Search the entries below for "spin" and copy each matching line.

[Collection entries]
☆ ☆ ☆ ☆ ☆

Relaxed structures: MnB2

One point defect at a time was put into MnB2: B vacancy; Mn vacancy; C interstitial. The perfect cell has 24 atoms. Its lattice was held, and the atoms relaxed.

A neutral B vacancy in MnB2 (P6/mmm), 24-atom cell, spin-polarized, not the ground state, relaxed in PBE (VASP):
{"group": "P-6m2", "cell": {"a": 5.969, "c": 5.867}, "sites": [["B", "1b", 0, 0, 0.5], ["B", "1c", "1/3", "2/3", 0], ["B", "1d", "1/3", "2/3", 0.5], ["B", "3j", 0.3227, 0.1614, 0], ["B", "3j", 0.5007, 0.0014, 0], ["B", "3k", 0.3318, 0.1659, 0.5], ["B", "3k", 0.5008, 0.0015, 0.5], ["Mn", "2i", "2/3", "1/3", 0.2481], ["Mn", "6n", 0.168, 0.336, 0.2488]]}

A neutral Mn vacancy in MnB2 (P6/mmm), 24-atom cell, spin-polarized, not the ground state, relaxed in PBE (VASP):
{"group": "P6/mmm", "cell": {"a": 5.969, "c": 5.867}, "sites": [["B", "4h", "1/3", "2/3", 0.2515], ["B", "12o", 0.1657, 0.3314, 0.243], ["Mn", "1b", 0, 0, 0.5], ["Mn", "3f", 0, 0.5, 0], ["Mn", "3g", 0, 0.5, 0.5]]}

A neutral C interstitial in MnB2 (P6/mmm), 24-atom cell, spin-polarized, not the ground state, relaxed in PBE (VASP):
25
Lattice="0 5.8669 0 2.9844 0 5.1691 2.9844 0 -5.1691" pbc="T T T"
B 3.02 1.411 -3.474
B 2.98 4.516 -3.384
Mn 1.552 0.021 -2.558
B 3.043 1.431 -1.784
B 3.008 4.4 -1.688
B 4.536 1.326 -0.909
B 1.552 1.406 -0.946
B 4.536 4.428 -0.872
B 1.552 4.224 -0.719
Mn 3.273 2.795 -0.26
Mn 5.8 2.795 -0.26
Mn 0.11 0.028 0.027
Mn 2.994 0.028 0.027
C 1.552 3.157 0.5
B 4.536 1.409 0.825
B 1.552 1.562 0.809
B 4.536 4.407 0.846
B 1.552 4.608 1.021
B 3.068 1.411 1.695
B 3.108 4.516 1.785
Mn 4.536 2.906 2.459
Mn 1.552 2.959 2.513
Mn 1.552 0.031 2.651
B 3.045 1.431 3.385
B 3.08 4.4 3.481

☆ ☆ ☆ ☆ ☆

RESULT —
A neutral B vacancy in MnB2 (P6/mmm), 24-atom cell, spin-polarized, not the ground state, relaxed in PBE (VASP):
A neutral Mn vacancy in MnB2 (P6/mmm), 24-atom cell, spin-polarized, not the ground state, relaxed in PBE (VASP):
A neutral C interstitial in MnB2 (P6/mmm), 24-atom cell, spin-polarized, not the ground state, relaxed in PBE (VASP):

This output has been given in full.